The most important advance so far has been automating the job of tracking player activity. At its crudest, this used to be done by pit bosses and clerks who observed the bets laid and losses incurred by known big spenders, jotted these down with pen and paper and consolidated them at the end of the shift to see if the "high roller" was already entitled to some comp or other. In fact, this is still the norm in most casinos worldwide
Manual methods made sense at a time when casinos cared only about players with capital running to seven figures or more. The faces were easy to spot and most such "V.I.P.'s" tended to stay put at high-stakes tables of their favorite card game anyway.
With rapid expansion and more intense competition - there are now 40 casinos in Las Vegas and 22 in Macao, for instance - came the need to cater to the mass market of habitual or repeat patrons. Catering to playing capital of just a few thousand dollars made sense considering that around 50 million Americans take their poker seriously and many more come to try their luck at the slots.
The interim upgrade involved constructing local area or wide-area networks (LAN/WAN) linking computer terminals at tables where hundreds of dollars changed hands with every deal. Pit bosses or assistant dealers still had to know the big spender by name but now, they only had to enter amounts bet or lost on the terminal. Centralized servers took care of the cumulative totals and instantly reporting what comps players were already entitled to.
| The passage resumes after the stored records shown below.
Calculated properties

In experiments on undoped NiMoO4 (P2/c), the band gap is 1.7 eV (polycrystal, 295 K, optical reflectance edge). Ga substituting for Ni in wolframite-type NiMoO4 in P2/c (1 in 4) was studied in DFT-HSE06 (remark: not the ground state), where its calculated widest gap near the Fermi level equals 2.152 eV, its calculated gap between filled and empty levels equals 0.263 eV, its net spin moment of the cell equals 5 μB and its largest spin moment on one atom equals 1.726 μB.
A neutral Sn vacancy in SnGePbSi5 in Cm (32-atom supercell, referenced to the pure elements) was studied in rev-vdW-DF2 (remark: doubtful: it includes the strain energy of another functional's geometry), where its formation energy equals 0.87 eV.
Within mBEEF, a neutral N vacancy (next to 4 Al) in GaAl3N2As2 in P3m1 (32-atom cell, from the pure elements) (remark: doubtful: it includes the strain energy of another functional's geometry) is found to have a formation energy of 3.27 eV.
The neutral O interstitial in Co2PtNi in P4/mmm (32 atoms per supercell) was studied in DFT-r2SCAN, where its density of states within about 0.4 eV of the Fermi level equals 0.764 states/eV per atom, its spin polarisation near the Fermi level equals -66.35 %, its net spin moment of the cell equals 42.02 μB and its largest spin moment on one atom equals 2.150 μB.
Within DFT-HSE06, W-site Ti in monoclinic zinc tungstate (substituted fraction x = 1/4) is found to have a calculated gap between filled and empty levels of 2.255 eV, a net spin moment of the cell of 2 μB and a largest spin moment on one atom of 0.843 μB.
The neutral H interstitial in Hf3PtSe8 in C2/m (36-atom supercell, referenced to the pure elements) was studied in MACE-MPA-0+D3(BJ) (machine-learned potential), where its formation energy equals 0.36 eV.
A 2D sheet of SnBiSe in P3m1 (number of layers: 2) was studied in DFT (LDA) (remark: doubtful), where its work function equals 3.73 eV.
Within rVV10, Ga6Te5Se in Cm is found to have a lowest optical phonon at the zone centre (negative if imaginary) of 39.74 cm⁻¹.
Within DFT-PBEsol, Hf-site Y (site 1 of 2) in CaHf3Pd12 in P4/mmm (substituted fraction x = 1/6) is found to have a density of states within about 0.4 eV of the Fermi level of 0.445 states/eV per atom.
Within SevenNet-l3i5 (machine-learned potential), ordered Ni3In0.5Al0.25Ga0.25 in I4/mmm is found to have a bulk modulus of 170 GPa.
Within DFT-HSE06, the (010) HgN2 surface in C2/m (t_film = 8.7 Å) (remark: doubtful: it includes the strain energy of another functional's geometry) is found to have a surface energy of -0.02 J/m².
the (10-10) Sc4PtCu2Ga surface in R-3m (t_film = 6.6 Å) was studied in r²SCAN+SOC (remark: doubtful: it includes the strain energy of another functional's geometry), where its surface energy equals 1.56 J/m².
Ta2W5 in C2/m was studied in PET-OMAD-S (machine-learned potential), where its bulk modulus equals 258 GPa.
Within PBEsol+D3(BJ), the (001) SrSnF6 surface in Fm-3m (t_film = 4.4 Å) is found to have an ionization energy of 8.42 eV.
Within DFT-PBEsol, the (110) Ir4CuAl5 surface in P4/mmm (t_film = 8.4 Å) is found to have a surface energy of 1.99 J/m².
the (11-20) Ti4AlSiC2 surface in P-6m2 (t_film = 7.6 Å) was studied in N12, where its work function equals 3.01 eV.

With r2SCAN, we obtain for Be2PbK2F8 (R-3m) a mh (∥ ab) of 4.5 m₀ and a hole eff. mass (c direction) of 8.6 m₀.
With r2SCAN, we obtain for Sr9Cu2Zn4O14 (C2/m) a mh* (∥ b) of 7.1 m₀ and a hole effective mass along [100] of 14 m₀.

{"formula": "LaZrCo2Ge2", "sg": "P-3m1", "xc": "PBEsol", "average volume per atom [A^3/atom]": 17.8}
{"formula": "Pb3CdTe4", "sg": "Pmmm", "xc": "r2SCAN", "highest Γ-point phonon frequency of the simulation cell [1/cm]": 114.3}
{"formula": "Tl2MgBaCl6", "sg": "R-3, No. 148", "xc": "PBEsol", "E_f [eV/atom]": -1.73}
{"formula": "Ag4ScY", "sg": "Cmmm, No. 65", "xc": "r²SCAN-L", "remark": "doubtful: it includes the strain energy of another functional's geometry", "E_f [eV/atom]": -0.26}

Within r²SCAN+rVV10 with HSE06 band edges, the interface between Bi(0001) and X1 oxyorthosilicate-type La2SiO5(100) is found to have an electron barrier of 3.20 eV.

Calculated properties

According to PET-OMAD-S (machine-learned potential), TiRu2RhAl2 (space group #65) has a Voigt–Reuss–Hill shear modulus of 105.4 GPa, a Young's modulus (Voigt–Reuss–Hill average) of 269.4 GPa, a Poisson's ratio (Voigt–Reuss–Hill average) of 0.277, a longitudinal sound velocity vl (polycrystalline) of 6.395 km/s, an aggregate shear-wave velocity VS of 3.550 km/s and a Debye temperature derived from elastic moduli of 494.9 K. According to DFT (r2SCAN), Rb2WOCl5 (space group I4mm) (+1.5% uniaxial strain along [001], other dimensions held) has an electronic DOS in a window of about ±0.2 eV centered on the Fermi energy of 0.447 states/eV per atom, an elastic strain energy of 0.396 meV atom⁻¹ and a uniaxial stress (+ tensile, − compressive) of 0.316 GPa. According to DFT (r2SCAN), HfIrRhIn (space group #119) (remark: doubtful) has a Drude plasma frequency for light polarized in the basal plane of 1.870 eV. According to DFT (r2SCAN), MgScSi2 (space group #123) (at the lattice parameters of MgScGe2) has a theoretical Eg of 0.00 eV.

Computed values

compound & symmetry & theory & remark & energy relative to the composition-weighted average of NaF and RbF in their Fm-3m forms [meV atom⁻¹] \\
\hline
RbNaF2 & No. 123 & WC & doubtful: it includes the strain energy of another functional's geometry & 132.2 \\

| Formula | Space group | Theory | Remark | ω<sub>max</sub>(Γ) [cm-1] | measured |
|---|---|---|---|---|---|
| C15 TaV2 | Fd-3m | r2SCAN meta-GGA | without LO-TO splitting | 361 | - |
| Fe2O3 | Ia-3 | r2SCAN+U | without LO-TO splitting | 663 | highest zone-centre phonon = 635 cm⁻¹ (powder, Raman) |
| Li5Pt2H9 | I4/mcm | r2SCAN meta-GGA | without LO-TO splitting | 2123 | - |
| NiZr<sub>2</sub>P<sub>2</sub> | P6<sub>3</sub>/mmc, hexagonal | r2SCAN meta-GGA | without LO-TO splitting | 427 | - |
| Mg3GeTe4 | I-42m | r2SCAN+rVV10 | without LO-TO splitting | 259 | - |
| RhAl<sub>3</sub>S<sub>6</sub> | R-3, rhombohedral | r2SCAN meta-GGA | without LO-TO splitting | 398 | - |
| SnBiBS<sub>4</sub> | P2<sub>1</sub>, monoclinic | r2SCAN+rVV10 | without LO-TO splitting | 889 | - |
| Li<sub>2</sub>CoS<sub>2</sub>O<sub>8</sub> | P2<sub>1</sub>/c, monoclinic | r2SCAN+U | without LO-TO splitting | 1247 | - |
| h-InYO<sub>3</sub> | - | r2SCAN meta-GGA | without LO-TO splitting | 641 | highest zone-centre phonon = 611 cm⁻¹ (powder, 295 K, Raman) |
| ordered GaSe<sub>0.5</sub>S<sub>0.5</sub> | P-3m1, trigonal | r2SCAN+rVV10 | without LO-TO splitting | 343 | GaSe0.5S0.5 (alloy, layered hexagonal, P63/mmc): highest zone-centre phonon = 340 cm⁻¹ (Raman spectroscopy) |
| TiNa<sub>4</sub>O<sub>4</sub> | P-1, triclinic | r2SCAN meta-GGA | without LO-TO splitting | 768 | - |
| YSb<sub>3</sub>O<sub>9</sub> | P2<sub>1</sub>/m, monoclinic | r2SCAN meta-GGA | without LO-TO splitting | 863 | - |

But that still left players at dollar, multi-line or hundred-dollar slot machines out in the cold. The adoption of magnetic-strip cards with variable credit amounts encoded helped. At least, casino tellers could manually capture the player's name when they bought and cashed the card.
The real breakthrough came when RFID chips became small and cheap enough to deploy by the hundreds of thousands, as plastic tags hardly thicker than a credit card and handed out to slot machine and table game players alike. Each chip could be encoded with personal information and paid-up playing capital. More important still, the cards could record bets placed and cumulative net win or loss.
On the hardware side, slot machines became intelligent terminals. Each had a card reader slot in front and was linked to the casino LAN/WAN.
Table games could also be automated with the addition of concealed RFID sensors that silently recorded the players' identities and, with the adoption of RFID-enabled chips, the amounts they bet, won or lost.
For the first time, therefore, Joe Average could earn loyalty points for all tracked slot, table, keno, poker, bingo, race track and race/sports betting.
The raw computing power available in IBM AS400 minicomputers or multi-server hubs enabled casinos to offer more loyalty points by game type (more for high-stakes tables and No Limit Texas Hold 'Em, for instance), more time spent at the tables, and by gross or average bets placed.
The advent of magstripe or RFID cards that could contain personal information and progress of play represented a quantum leap for casinos eager to target repeat business from a broader market besides "high rollers". Being able to track slot machine play was an important advance but placing sensors in gaming tables broadened the applicability of any rewards program.